The servo motor is capable of rotating at a specified angle. It allows for angular and linear positioning. They can be operated using 3.3v and 5v. The servo we will be using is MG90S. It consists of three wires, Brown wire (Ground), Red wire (Vcc) and orange wire (signal pin). It consists of a potentiometer, gear assembly and the controlling circuit. The gear assembly reduces RPM to increase the torque of the motor. The use of servo motors in our daily life is in blinds, robotics and door openings.
Servo motor

Controlling Servo with Arduino

The requirements are 

  1. Arduino UNO
  2. Servo Motor (SG90/MG90s)
  3. Pin to hole jumper wires

Schematics

Circuit diagram

How to Install Servo Library

Before uploading the code install the library for servo motor. Open Arduino IDE, go to tools, click on manage library. The library manager will pop up. Search for Servo library and install it. The figure below may help you. 

Servo library

How To Calibrate Servo to Angle Zero?

Horn positioning

Attach the horn to the gear at top of the servo in any direction. Upload the code below to bring it to angle zero and then reattach the horn in the position as shown in the figure above.

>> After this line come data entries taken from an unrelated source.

CO2 (R-3c), at 1 GPa | DD-r2SCANH | theoretical min. direct gap 12.03 eV | median of the optical transition energies 15.44 eV
ZnAl4As4S (R3m) | M05 | theoretical min. direct gap 3.103 eV
In4Al2Sb3As3 (P-4m2), -2.4% biaxial strain in the (001) plane | TASK | theoretical min. direct gap 0.695 eV
GaInB$_{2}$As$_{4}$ (Cm) | PBEsol (remark: doubtful: the gap is so narrow that the bands may be crossed or inverted) | theoretical min. direct gap 0.107 eV
CaLiCl$_{3}$ (Cmc2$_{1}$), +3.38% shear, axes [001] and [010] | HSE06+D3 | theoretical min. direct gap 6.889 eV | strain energy 1.187 meV/atom | stress in shear 0.496 GPa
Sr2SeTe (P4/nmm) | PBEsol | theoretical min. direct gap 1.765 eV
TaLaN$_{2}$O (Fmmm), (100) in-plane biaxial strain of +1.5% | r²SCAN | theoretical min. direct gap 1.094 eV; vs measured: unstrained TaLaN2O (alloy, Imma): band gap = 2.0 eV (optical measurement)
W2MoSe4Te2 (P-6m2) | HSEsol | theoretical min. direct gap 1.259 eV
GeH$_{2}$Br$_{2}$ (C2/m) | HSE06 | theoretical min. direct gap 3.477 eV
TaNO$_{2}$F$_{6}$ (C2/m) | DD-RSH-CAM | theoretical min. direct gap 10.35 eV
AuBSe2 (I-42d) | HSE06 | theoretical min. direct gap 1.659 eV
Mg$_{2}$Ba$_{2}$Sb$_{3}$ (C2/m), ε_[001] = -0.5%, uniaxial | HSE06 | theoretical min. direct gap 0.815 eV | strain energy 0.183 meV/atom | stress along the uniaxial loading direction (positive for tension) -0.320 GPa
BaLuCuS2Se (Cmcm) | BLYP | theoretical min. direct gap 1.249 eV
MgLi$_{2}$SiS$_{4}$ (I$\bar{4}$), (001) in-plane biaxial strain of +1% | PBEsol | theoretical min. direct gap 3.463 eV
chalcopyrite SnZnAs$_{2}$, (001) in-plane biaxial strain of +1.5% | HSE06 | theoretical min. direct gap 0.531 eV | strain energy 3.146 meV/atom | mean biaxial stress (tension positive) 1.343 GPa; vs measured: unstrained SnZnAs2 (I-42d): band gap = 0.7 eV (polycrystal, thermal gap from Arrhenius slope of high-temperature conductivity)
chalcopyrite CdGeP2 (I-42d), +1.5% biaxial strain in the (001) plane | HSE06 | theoretical min. direct gap 1.588 eV | strain energy 3.017 meV/atom | mean biaxial stress (tension positive) 1.457 GPa; vs measured: unstrained CdGeP2 (I-42d): band gap = 1.8 eV (0 K)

We ran HSE06 hybrid DFT on Mo$_2$WNi$_3$P$_3$ (Amm2) and found that its computed energy gap is 0.0 eV. We ran HSE06 hybrid DFT on a (100) slab of tricobalt boride (Co$_3$B) (Pnma) (7.6 Å film) and found that its computed energy gap is 0.0 eV. In experiments on bulk Co3B (Pnma), the band gap is 0 eV (a metal, no gap). When La3Ni4In2 (C2/m) is calculated with r2SCAN meta-GGA, the computed energy gap is 0.0 eV. When the (100) surface of Cs2ReFBr5 (I4mm) (3.7 Å film) is calculated with HISS (remark: not the ground state), the computed energy gap is 3.8 eV. When the (110) MgPb$_4$Se$_5$ surface (C2/m) (12.0 Å film) is calculated with r2SCAN meta-GGA, the computed energy gap is 1.5 eV. We ran HSE06 hybrid DFT on the (001) surface of LiYF4 (I41/a) (5.3 Å film) and found that its computed energy gap is 8.9 eV. Experiment gives bulk LiYF4 (I41/a) an optical gap of 10.7 eV (single crystal, reflection spectra). When the (10$\bar{1}$0) Ti$_2$CSb surface (P6$_3$/mmc) (11.1 Å film) is calculated with r2SCAN meta-GGA, the computed energy gap is 0.0 eV. We ran r2SCAN meta-GGA on Nb2Pt (I4/mcm) and found that its computed energy gap is 0.0 eV. When Nb2Pt (P42/mnm) is measured, the band gap is 0 eV (a metal, no gap). We ran HSE06 hybrid DFT on the (100) MgLaRhGe$_2$ surface (I$\bar{4}$m2) (6.2 Å film) and found that its computed energy gap is 0.0 eV. We ran HSE06 hybrid DFT on Hf3Zr2TiAg6 (Cmm2) and found that its computed energy gap is 0.0 eV. When a film, in (100) orientation, of Fe$_2$CoPdNi$_2$ (about 11 Å thick (on the ordered crystal's own axes), with Mn for the outermost Ni) is calculated with DFT (PBEsol), the computed energy gap is 0.0 eV. When a film, in (001) orientation, of lithium ytterbium oxide (LiYbO$_2$) (about 7 Å thick, with Y for the outermost Yb) is calculated with HSE06 hybrid DFT, the computed energy gap is 0.0 eV.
First-principles data

According to r2SCAN+rVV10, C6H17NO2P2 (P-1) has a C45 of 0.7 GPa, a C46 of -0.8 GPa and a C56 of 0.3 GPa. At the r2SCAN shifted to the HSE06 gap level, RbCr5S8 (C2/m) shows a calculated absorption edge offset above E_g of 0.16 eV, an optical absorption edge at 10 μm⁻¹ (direct transitions only) of 2.48 eV, an optical absorption coefficient for vertical transitions at a wavelength of 589 nm of 0.63 per μm and an ideal solar cell efficiency for a 0.5 μm thick absorber with direct absorption only of 18.4 %. According to r2SCAN, Sr4CuAu3 (Pmm2) has a L* (CIELAB colour) of 76, an a* value of 2, a colour coordinate b* of 9 and a CIELAB chroma C* of 9. According to r2SCAN, Ta5HfC5 (C2/m) has a shear modulus of 184 GPa, a Young's modulus of 455 GPa, a Poisson ratio of 0.24, a ρ of 14.2 g/cm³, a K of 290 GPa and a Ranganathan–Ostoja-Starzewski anisotropy index of 0.21.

Code for Calibrating servo at angle zero

				
					#include <Servo.h>

Servo myservo;  // create servo object to control a servo
// twelve servo objects can be created on most boards


void setup() {
  myservo.attach(2);  // attaches the servo on GIO2 to the servo object
      myservo.write(0);
}

void loop() {
}
				
			

Rotating at Different angles

				
					#include <Servo.h>

Servo myservo;  // create servo object to control a servo
// twelve servo objects can be created on most boards


void setup() {
  myservo.attach(2);  // attaches the servo on GIO2 to the servo object
}

void loop() {
  int pos;

  for (pos = 0; pos <= 180; pos += 1) { // goes from 0 degrees to 180 degrees
    // in steps of 1 degree
    myservo.write(pos);              // tell servo to go to position in variable 'pos'
    delay(15);                       // waits 15ms for the servo to reach the position
  }
  for (pos = 180; pos >= 0; pos -= 1) { // goes from 180 degrees to 0 degrees
    myservo.write(pos);              // tell servo to go to position in variable 'pos'
    delay(15);                       // waits 15ms for the servo to reach the position
  }
}
				
			

Conclusion

The servo will start its rotation from zero degree and will rotate till 180 degrees and then 180 degrees to zero degree. Change the angles in the for loop or add more for loops to your code and pass different angles.